Does Tom Cruise deserve a movie that his future worshippers would not be wrong to think of as a hagiography?
Mission: Impossible — The Final Reckoning is best understood as a quasi-religious text. The Final Reckoning is the eighth entry in a long-running series that has undergone many creative changes since the Brian De Palma original in 1996. In the latest installment, directed by Tom Cruise muse Christopher McQuarrie (and written by McQuarrie and Erik Jendresen), series constant Ethan Hunt (Cruise) gets a forced apotheosis.
In Dead Reckoning, to which The Final Reckoning is a direct sequel, the excessive focus to the point of near-worship of Cruise’s Hunt was already evident. “In Cruise we must trust,” I wrote of that movie’s approach to the character. Dead Reckoning set Hunt and his team against an artificial intelligence called “the Entity” and its human agents, who sought domination by following its calculations and predictions. They were a direct contrast to the improvisational, spontaneous, and Hunt-centric method of Hunt’s team in the IMF, the off-the-books spy agency that has been central to the series.
The Final Reckoning takes this to the next level. Deference to Hunt is nearly universal, from the president of the United States down to the lowliest Navy grunt. His sheer charisma persuades anyone initially skeptical to take his side. Villainous characters, who worship the Entity, are an exception to this. Yet in the sequel, antagonist Gabriel (Esai Morales), a vengeful, crafty, and mysterious figure out of Hunt’s mostly unexplored past, has lost the Entity’s favor; it appears now to prefer Hunt. Pickpocket Grace (Hayley Atwell), introduced in the prior film, believes Hunt alone might be capable of controlling the Entity, whereas Hunt wants to destroy it.
There’s a deliberate yet clumsy effort in The Final Reckoning to cobble elements of prior installments together to create a coherent overarching narrative. A lingering mystery from Mission: Impossible III gets a resolution nearly two decades later. One character turns out to be the son of a prior installment’s villain; he ultimately reconciles with Hunt. Another character, punished as a result of Hunt’s actions in the first movie, ends up thanking him because of how his life worked out for the better. Hunt becomes an agent of providence. So: Hunt miraculously and repeatedly saves the day while cheating death, sustains an entire worldview through his actions, and has a devoted group of close followers who — though they have their own merits and moments — rely ultimately on him. What does that sound like?

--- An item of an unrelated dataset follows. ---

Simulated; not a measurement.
{"formula": "Sc2RuAl3", "space_group": "P6_3/mmc", "property": "dilute substitutional solute", "of": {"solute": "Si"}, "method": {"name": "r²SCAN supercell, relaxed in a fixed cell and corrected for its strain", "program": "dft", "known_error": "In pure non-magnetic metals, plain r²SCAN missed 22 measured heats of solution by 0.13 eV on average and up to 0.5, 32 changes of volume by 0.6 Å³ and up to 3.8, with transition metals' the worst, and 18 bindings with a vacancy by 0.07 eV and up to 0.2, and all three heats at saturation were 0.3 to 0.7 eV too high; no compound was checked; no magnet was checked in this functional."}, "notes": ["One atom of Si took the place of one of Al or Ru or Sc in a ferromagnetic supercell of 48 atoms that repeats every 10.0 Å, and the atoms were relaxed in the fixed cell. Each of three unlike sites was calculated."], "caution": "The crystal's structure or ground state is in some doubt; see the notes after the results.", "structure": {"cell": {"a": 5.281, "c": 8.528}, "sites": [["Sc", "4f", "1/3", "2/3", 0.0546], ["Ru", "2a", 0, 0, 0], ["Al", "6h", 0.8353, 0.6706, 0.25]], "relaxed_in": "r²SCAN", "starting_structure": "a calculated one from the Materials Project"}, "values": {"replaces": "Al", "heat_of_solution_from_its_element_eV": -1.21, "chemical_potential_of_the_replaced_atom_for_that_heat_from_its_element_eV": -0.85, "heat_of_solution_at_saturation_eV": 0.25, "change_of_volume_Å3_per_solute_atom": -4.4}, "ground_state": {"method": "r²SCAN", "program": "dft", "energy_above_hull_meV_per_atom": 0, "magnetic_order": "ferromagnetic", "kind_of_order_is_decided_in_this_method": false}, "notes_on_the_results": {"notes": ["Its heat of solution on Al is −1.21 eV, counted from Si (space group Fd-3m), so dissolving it gives off heat. That is for the growth of the host that favours the solute most, with a chemical potential, counted from the element at 0 K, of −0.85 eV for Al, in equilibrium with solid Sc₂RuAl (structure by analogy). The heat would be −0.81 eV on Ru and 1.03 eV on Sc, in the growth that favours each. So those differences needn't be site preferences. The Si prefers the site of Al to that of Ru by 1.06 eV where the host is grown poorest in Al, and the site of Al to that of Ru by 0.21 eV where it is poorest in Ru or Sc. At saturation the heat on Al is 0.25 eV, with chemical potentials, counted from the elements at 0 K, of −1.26 eV for Si and −0.64 eV for Al, in equilibrium with solid Sc₃RuAl₃Si₂ from Alexandria and solid ScRuSi from the Materials Project. That heat depends on how stable solid Sc₃RuAl₃Si₂ really is, for which only a predicted structure was used. The higher the heat at saturation, the less dissolves.", "With the Si on Al, relaxing moves the nearest atoms: 4 Al by 0.01 Å inwards; 2 Ru by 0.07 Å inwards; 6 Sc by 0.02 Å inwards. The Si stays on the site, and as nearest neighbours has 2 Ru at 2.55 Å, 4 Al at 2.61 to 2.65 Å and 6 Sc at 3.01 to 3.10 Å. By the cell's stress and the host's bulk modulus, each atom of Si would shrink the crystal by 4.4 Å³, or 26% of a mean atom's volume. The Si has next to no moment. It changes the crystal's net moment by −0.09 μB.", "On Ru the Si would change the volume by −0.1 Å³, and has 6 Al at 2.70 Å and 6 Sc at 3.10 Å. On Sc it would change the volume by −7.4 Å³, and has 3 Ru at 2.87 to 2.96 Å, 4 Sc at 3.03 to 3.18 Å and 9 Al at 3.07 to 3.19 Å.", "No site between the atoms was calculated. Each cell was relaxed again after the Si had been pushed 0.3 Å off its place, so that no symmetry could hold it. That gained no more than 0.02 eV. A lower form may still have been missed. Zero-point motion and the entropy of vibrations are left out.", "The remaining notes are on the crystal's structure and ground state.", "The magnetic order is undecided, since the lowest states are too close to rank with confidence. DFT often gives a metal weak moments that the real one lacks, so this one's may not be real."]}, "run_times": {"this_property": ["Choice of a supercell: 2 s on 16 vCPUs (AMD EPYC).", "r²SCAN single point, 6 runs (spin-polarised): from 37 s (12 atoms, 864 k-points) to 9.6 min (48 atoms, 6×6×6 k-mesh) on 16 vCPUs, summing to 24 min.", "r²SCAN relaxation in a fixed cell, 9 runs (48 atoms, 3×3×3 k-mesh, spin-polarised): from 57 s (4 steps) to 4.3 min (6 steps) on 16 vCPUs (AMD EPYC), summing to 22 min.", "Together these used 12 vCPU-hours.", "Its runs, timed or not, include those on the perfect crystal, but not any shared ones behind its elements' energies and its competing phases."]}}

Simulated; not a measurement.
{"material": "amorphous SiO₂/largely crystalline HfO₂ with an oxide layer of 75% In and 25% Mg", "family": "dipole layers between amorphous silica and largely crystalline hafnia", "design": {"dopant": "Mg", "codopant": "In", "share": 75}, "added_cations_1e14_per_cm2": {"In": 5.44, "Mg": 1.81}, "method": "Learned potentials made this structure. NEP89 quenched the two films, and PET-MAD relaxed them, and then, with every mass set to 25 u, melted the middle of the stack at 5000 K, held it at 3200 K for 4.5 ps, cooled it to 1400 K in 9 ps and then to 100 K, and relaxed it. r²SCAN at 500 eV (PAW, Γ point, dipole correction) then relaxed it for up to 12 steps, towards 0.12 eV/Å. Atoms tagged 0 stayed where the potentials put them, and those tagged 2 moved as one body. The undoped stacks' and crystalline oxides' values were calculated beforehand in the DFT code, with the same PAW files. A threshold shift is the vacuum step of a blank, which is the same stack with a layer of HfO₂, less this stack's.", "check_against_measurements": "This method missed its check: for six elements, differences between mean shifts were 0.32 V off, where 0.25 was allowed and predicting no change gives 0.44. That supports a large change's direction, and not its size. The other quantities are unchecked. No measured shift was compared for In.", "limits": "There is no silicon channel, gate metal or fixed charge, and the layer was put at the interface by hand. The potentials have no explicit long-range electrostatics. PET-MAD's energies favour large dipoles more than r²SCAN's do, so it probably exaggerates differences between layers. The slab's free faces can set its gap. The melt's height is fixed by an assumed volume for each oxide, which the added thickness mostly repeats.", "note": "This is one small glass. Its step scatters from glass to glass by 0.6 to 1.2 V, depending on the layer, so only the mean of many is a prediction. A state's shares are as the DFT code divides it among the atoms, and another division would give other shares.", "zero_of_the_shifts": "The blank only adds HfO₂ to HfO₂, which should shift nothing, yet its vacuum step lies 0.26 ± 0.05 V from that of the stack with no layer, for an unknown cause. So the zero of these shifts is unsure by about that much, and those from the blank were mostly more negative than the measured ones.", "threshold_shift_of_all_cells_V": {"mean": -0.276, "standard_error": 0.065, "cells": 128, "mean_from_the_stack_with_no_layer": -0.012}, "r2SCAN": {"vacuum_step_hafnia_less_silica_eV": -0.701, "slab_gap_eV": 3.34, "highest_filled_state_shares": {"O": 0.95, "Si": 0.0, "Hf": 0.0, "In": 0.04, "Mg": 0.0}, "lowest_empty_state_shares": {"O": 0.56, "Si": 0.03, "Hf": 0.06, "In": 0.33, "Mg": 0.01}, "threshold_shift_V": -0.668, "largest_force_left_eV_per_angstrom": 0.111, "dopants": {"In": {"effective_coordination_number": 4.93, "oxygen_bond_angstrom": 2.141, "share_of_its_oxygens_on_Si": 0.43, "share_of_its_oxygens_on_Hf": 0.65}, "Mg": {"effective_coordination_number": 5.2, "oxygen_bond_angstrom": 2.083, "share_of_its_oxygens_on_Si": 0.3, "share_of_its_oxygens_on_Hf": 1.0}}, "Si_O_Si_bridges": 40, "oxygens_on_one_Si": 16, "O_O_bonds": 0}, "structure_from_the_learned_potentials": {"cell_angstrom": [10.5, 10.5, 29.0], "elements": "O O Si O O O O Si Si O O Si O O O Si O O Si Si Si O O Si O O O Si O O Si Si O O O O O Si Si O O O Si Si O O Si O O Si O O O O O O O O O Si O Si Si O O O O Si Si O O Si Hf O O O Hf Hf O O O Hf O Hf O Hf Hf O O Hf Hf O O O O Hf O O O O Hf Hf O Hf Hf O O O O O O O O O Hf Hf Hf Hf O O O O O Hf O O Hf O O O O Hf O O O Hf Hf O O O Hf O O O O O O In Mg O In O O In O O O O In Mg In O In", "tags": "1000101110101100011011011111001100111011010100010001010111100101000010001122121211112122222221222112121221121122111212221221111111121222112212211111111111111111111", "positions_angstrom": [[9.924, 9.553, 12.11], [0.514, 7.755, 8.227], [7.578, 5.099, 6.265], [5.448, 2.96, 7.62], [0.356, 1.297, 12.997], [6.96, 9.418, 6.048], [8.602, 6.0, 11.879], [1.133, 6.053, 14.423], [2.83, 0.411, 9.791], [1.35, 4.02, 5.681], [1.373, 9.624, 13.932], [0.034, 3.964, 6.665], [1.483, 1.12, 10.405], [5.573, 0.33, 17.874], [3.249, 5.728, 5.911], [6.077, 6.374, 8.519], [7.47, 6.648, 5.692], [9.447, 6.057, 9.531], [1.238, 1.948, 11.777], [3.808, 7.034, 6.675], [6.098, 2.974, 10.765], [0.523, 3.344, 11.435], [5.039, 7.69, 5.846], [8.427, 9.358, 11.51], [5.369, 2.355, 16.213], [7.882, 0.204, 10.814], [7.291, 2.44, 9.77], [7.414, 3.366, 13.435], [6.71, 7.757, 7.952], [0.316, 5.029, 7.857], [7.848, 0.956, 9.403], [2.081, 8.702, 15.073], [4.504, 6.445, 8.049], [2.979, 3.756, 7.752], [9.265, 10.201, 14.612], [5.328, 1.791, 11.557], [7.509, 1.778, 13.668], [4.164, 3.02, 8.576], [8.214, 6.614, 10.421], [8.39, 8.218, 10.399], [4.05, 3.232, 5.428], [1.279, 5.993, 10.305], [5.555, 2.891, 6.013], [10.445, 10.266, 13.478], [9.461, 0.794, 8.859], [3.743, 1.508, 8.985], [9.966, 0.881, 7.33], [3.623, 10.437, 11.157], [0.534, 10.145, 7.017], [2.902, 4.169, 6.161], [2.411, 9.718, 8.756], [6.642, 6.273, 10.045], [6.595, 4.036, 5.501], [6.891, 3.776, 11.926], [0.008, 2.388, 7.053], [6.338, 9.875, 15.801], [6.329, 4.046, 14.431], [5.245, 5.078, 16.548], [3.718, 4.023, 14.76], [0.559, 6.25, 8.868], [9.084, 4.483, 6.1], [4.148, 1.003, 12.312], [1.488, 8.949, 7.671], [4.877, 3.706, 9.912], [8.576, 0.774, 6.52], [6.12, 1.372, 5.838], [6.996, 5.216, 7.801], [7.029, 0.372, 6.774], [5.109, 3.821, 15.502], [2.605, 8.134, 6.785], [6.599, 0.377, 8.398], [6.583, 7.89, 6.328], [1.658, 1.906, 17.725], [2.912, 9.047, 19.905], [6.416, 5.595, 23.564], [1.497, 0.347, 21.758], [4.067, 3.804, 19.471], [2.608, 9.094, 22.039], [0.946, 5.46, 15.898], [9.274, 3.845, 21.559], [3.617, 9.087, 15.507], [4.435, 0.473, 16.129], [5.979, 7.465, 17.733], [9.231, 3.74, 19.437], [3.974, 2.097, 23.528], [1.606, 8.995, 18.358], [0.022, 0.344, 23.145], [4.027, 0.348, 21.564], [9.222, 2.096, 23.519], [2.611, 2.097, 22.048], [7.858, 5.594, 22.036], [9.221, 5.6, 23.515], [6.417, 9.09, 23.564], [3.279, 7.276, 17.688], [1.165, 2.095, 23.572], [5.272, 0.341, 23.148], [4.024, 3.844, 21.564], [0.716, 7.189, 18.626], [2.69, 1.438, 15.815], [6.743, 3.842, 21.757], [4.423, 7.246, 19.4], [5.271, 7.342, 23.142], [5.4, 5.402, 19.317], [5.272, 3.843, 23.149], [7.86, 2.094, 22.041], [7.958, 3.59, 17.809], [10.31, 6.579, 13.624], [1.494, 3.845, 21.758], [2.9, 5.624, 19.903], [6.23, 7.253, 14.422], [9.272, 7.344, 21.552], [6.744, 0.343, 21.754], [8.331, 5.718, 19.726], [5.41, 9.067, 19.622], [6.979, 10.428, 14.066], [0.019, 3.845, 23.147], [6.915, 9.26, 18.142], [2.608, 5.596, 22.042], [1.164, 5.597, 23.566], [9.276, 0.348, 21.557], [8.042, 9.142, 19.909], [4.022, 7.342, 21.558], [6.417, 2.091, 23.568], [4.302, 0.409, 19.502], [0.114, 2.199, 19.194], [0.115, 9.248, 19.768], [9.521, 0.47, 19.398], [8.12, 2.015, 19.947], [2.821, 1.982, 19.879], [2.317, 7.18, 14.476], [0.502, 2.701, 16.13], [0.019, 7.344, 23.139], [8.256, 0.384, 17.795], [1.491, 7.345, 21.747], [3.974, 9.092, 23.514], [7.858, 9.093, 22.034], [0.095, 5.248, 11.845], [5.337, 2.276, 19.388], [6.742, 7.344, 21.746], [1.166, 9.091, 23.564], [9.417, 7.557, 19.384], [9.223, 9.095, 23.509], [3.972, 5.597, 23.519], [2.787, 3.682, 17.874], [4.834, 0.459, 13.701], [10.482, 4.638, 18.246], [3.058, 0.216, 17.874], [7.965, 6.228, 14.132], [6.85, 1.944, 18.108], [1.431, 4.775, 13.408], [4.842, 7.193, 15.901], [7.421, 9.069, 12.73], [8.793, 4.17, 13.808], [2.0, 2.994, 14.624], [0.442, 0.171, 17.776], [8.705, 8.257, 17.627], [1.056, 8.694, 16.312], [2.763, 1.983, 12.56], [6.955, 5.516, 17.79], [9.661, 9.709, 16.517], [9.625, 4.237, 16.283], [8.316, 5.787, 16.163], [1.822, 5.592, 17.902]]}, "structure_after_r2SCAN": {"cell_angstrom": [10.5, 10.5, 29.0], "elements": "O O Si O O O O Si Si O O Si O O O Si O O Si Si Si O O Si O O O Si O O Si Si O O O O O Si Si O O O Si Si O O Si O O Si O O O O O O O O O Si O Si Si O O O O Si Si O O Si Hf O O O Hf Hf O O O Hf O Hf O Hf Hf O O Hf Hf O O O O Hf O O O O Hf Hf O Hf Hf O O O O O O O O O Hf Hf Hf Hf O O O O O Hf O O Hf O O O O Hf O O O Hf Hf O O O Hf O O O O O O In Mg O In O O In O O O O In Mg In O In", "tags": "1000101110101100011011011111001100111011010100010001010111100101000010001122121211112122222221222112121221121122111212221221111111121222112212211111111111111111111", "positions_angstrom": [[10.048, 9.646, 11.764], [0.514, 7.755, 8.227], [7.578, 5.099, 6.265], [5.448, 2.96, 7.62], [0.335, 1.48, 12.678], [6.96, 9.418, 6.048], [8.488, 6.296, 11.925], [1.44, 6.396, 13.97], [2.832, 0.413, 9.76], [1.35, 4.02, 5.681], [1.52, 9.873, 13.5], [0.034, 3.964, 6.665], [1.489, 1.164, 10.264], [5.7, 0.69, 17.413], [3.249, 5.728, 5.911], [6.077, 6.374, 8.519], [7.47, 6.648, 5.692], [9.482, 6.01, 9.689], [1.307, 2.122, 11.555], [3.808, 7.034, 6.675], [6.192, 3.082, 10.61], [0.696, 3.53, 11.174], [5.039, 7.69, 5.846], [8.518, 9.369, 11.334], [5.703, 2.656, 15.756], [7.826, 0.242, 10.808], [7.364, 2.496, 9.619], [7.806, 3.577, 13.096], [6.71, 7.757, 7.952], [0.316, 5.029, 7.857], [7.852, 0.975, 9.373], [2.218, 9.042, 14.697], [4.504, 6.445, 8.049], [2.979, 3.756, 7.752], [9.371, 10.388, 14.222], [5.443, 1.878, 11.377], [7.703, 2.01, 13.406], [4.164, 3.02, 8.576], [8.175, 6.704, 10.398], [8.388, 8.289, 10.164], [4.05, 3.232, 5.428], [1.379, 6.065, 10.211], [5.555, 2.891, 6.013], [10.55, 10.439, 13.096], [9.461, 0.794, 8.859], [3.743, 1.508, 8.985], [9.966, 0.881, 7.33], [3.672, 10.5, 11.106], [0.534, 10.145, 7.017], [2.902, 4.169, 6.161], [2.411, 9.718, 8.756], [6.625, 6.306, 10.04], [6.595, 4.036, 5.501], [7.067, 3.929, 11.663], [0.008, 2.388, 7.053], [6.594, 10.103, 15.441], [6.855, 4.426, 14.146], [5.419, 5.342, 16.108], [4.206, 4.165, 14.082], [0.559, 6.25, 8.868], [9.084, 4.483, 6.1], [4.212, 1.169, 12.134], [1.488, 8.949, 7.671], [4.914, 3.796, 9.836], [8.576, 0.774, 6.52], [6.12, 1.372, 5.838], [6.996, 5.216, 7.801], [7.029, 0.372, 6.774], [5.471, 4.108, 15.036], [2.605, 8.134, 6.785], [6.599, 0.377, 8.398], [6.583, 7.89, 6.328], [1.789, 2.293, 17.324], [3.032, 9.412, 19.438], [6.516, 5.989, 23.077], [1.598, 0.741, 21.271], [4.207, 4.202, 18.984], [2.708, 9.488, 21.553], [1.156, 5.842, 15.45], [9.374, 4.239, 21.072], [3.686, 9.509, 15.198], [4.578, 0.83, 15.694], [6.068, 7.806, 17.259], [9.318, 4.123, 18.94], [4.074, 2.491, 23.041], [1.711, 9.395, 17.922], [0.122, 0.737, 22.658], [4.128, 0.741, 21.077], [9.323, 2.49, 23.032], [2.711, 2.49, 21.562], [7.958, 5.988, 21.549], [9.321, 5.993, 23.028], [6.518, 9.484, 23.078], [3.364, 7.624, 17.255], [1.265, 2.489, 23.085], [5.373, 0.735, 22.662], [4.125, 4.238, 21.078], [0.835, 7.583, 18.213], [2.905, 1.866, 15.444], [6.844, 4.236, 21.27], [4.542, 7.633, 18.968], [5.372, 7.736, 22.655], [5.515, 5.798, 18.866], [5.372, 4.237, 22.663], [7.96, 2.488, 21.555], [8.092, 3.99, 17.277], [10.708, 6.929, 13.093], [1.595, 4.239, 21.272], [2.997, 6.005, 19.432], [5.765, 7.482, 13.915], [9.372, 7.737, 21.066], [6.844, 0.737, 21.268], [8.415, 6.109, 19.247], [5.528, 9.441, 19.144], [7.168, 10.635, 13.722], [0.12, 4.238, 22.661], [7.018, 9.607, 17.646], [2.708, 5.99, 21.555], [1.264, 5.991, 23.079], [9.376, 0.742, 21.07], [8.16, 9.535, 19.425], [4.122, 7.736, 21.071], [6.517, 2.485, 23.081], [4.43, 0.798, 19.033], [0.212, 2.612, 18.723], [0.219, 9.652, 19.3], [9.616, 0.866, 18.92], [8.215, 2.409, 19.443], [2.928, 2.387, 19.387], [2.615, 7.521, 14.159], [0.709, 3.123, 15.714], [0.12, 7.738, 22.653], [8.383, 0.733, 17.312], [1.591, 7.739, 21.261], [4.075, 9.486, 23.028], [7.958, 9.487, 21.547], [0.063, 5.366, 11.734], [5.448, 2.664, 18.868], [6.842, 7.738, 21.26], [1.266, 9.485, 23.078], [9.532, 7.94, 18.932], [9.324, 9.489, 23.023], [4.073, 5.991, 23.033], [2.919, 4.091, 17.387], [4.961, 0.695, 13.508], [10.53, 5.074, 17.741], [3.166, 0.588, 17.455], [7.561, 6.658, 13.789], [6.969, 2.33, 17.536], [1.731, 5.051, 13.061], [4.691, 7.447, 15.573], [7.637, 9.001, 12.642], [9.286, 4.237, 13.275], [2.315, 3.454, 14.304], [0.563, 0.568, 17.315], [8.802, 8.571, 17.168], [1.145, 9.022, 15.89], [2.841, 2.146, 12.32], [7.11, 5.917, 17.318], [9.771, 10.025, 16.115], [9.792, 4.651, 15.733], [8.441, 6.211, 15.595], [1.893, 5.961, 17.496]]}, "run_times": ["melt and quench of 2 cells with the learned potential PET-MAD, 64 runs (163 atoms): 2,043 to 5,865 s each on 4 vCPUs (AMD EPYC, Intel Xeon).", "r²SCAN relaxation, 128 runs (163 atoms): 87 to 713 s each on 16 vCPUs (AMD EPYC, Intel Xeon).", "HSE06 single point, 4 runs (163 atoms): 634 to 851 s each on 16 vCPUs (AMD EPYC, Intel Xeon)."]}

Amid this worshipful treatment of Hunt/Cruise, there is also a movie. The first hour-plus of it is short on action and heavy on — laden and leaden with — exposition. The transformation of the Mission: Impossible series in these last two movies from twisty, fun spy romps to metafictional tributes to themselves (and really to Cruise) have weighed Final Reckoning down. Much of what takes place on the ground often struggles to achieve the same level of kinetic flair as previous installments. That makes two extended scenes away from the ground — one underwater, the other in the air — the highlights of the movie. They are two big-screen spectacles that are in themselves worth the price of admission.
Tom Cruise deserves much credit for working to keep theatrical moviegoing alive (if it is to live) — so much so that he repeatedly threatens his own life, if you believe the trade press. He may deserve to be called one of the last true movie stars. It’s less clear that he deserves a movie that his future worshippers would not be wrong to think of as a hagiography.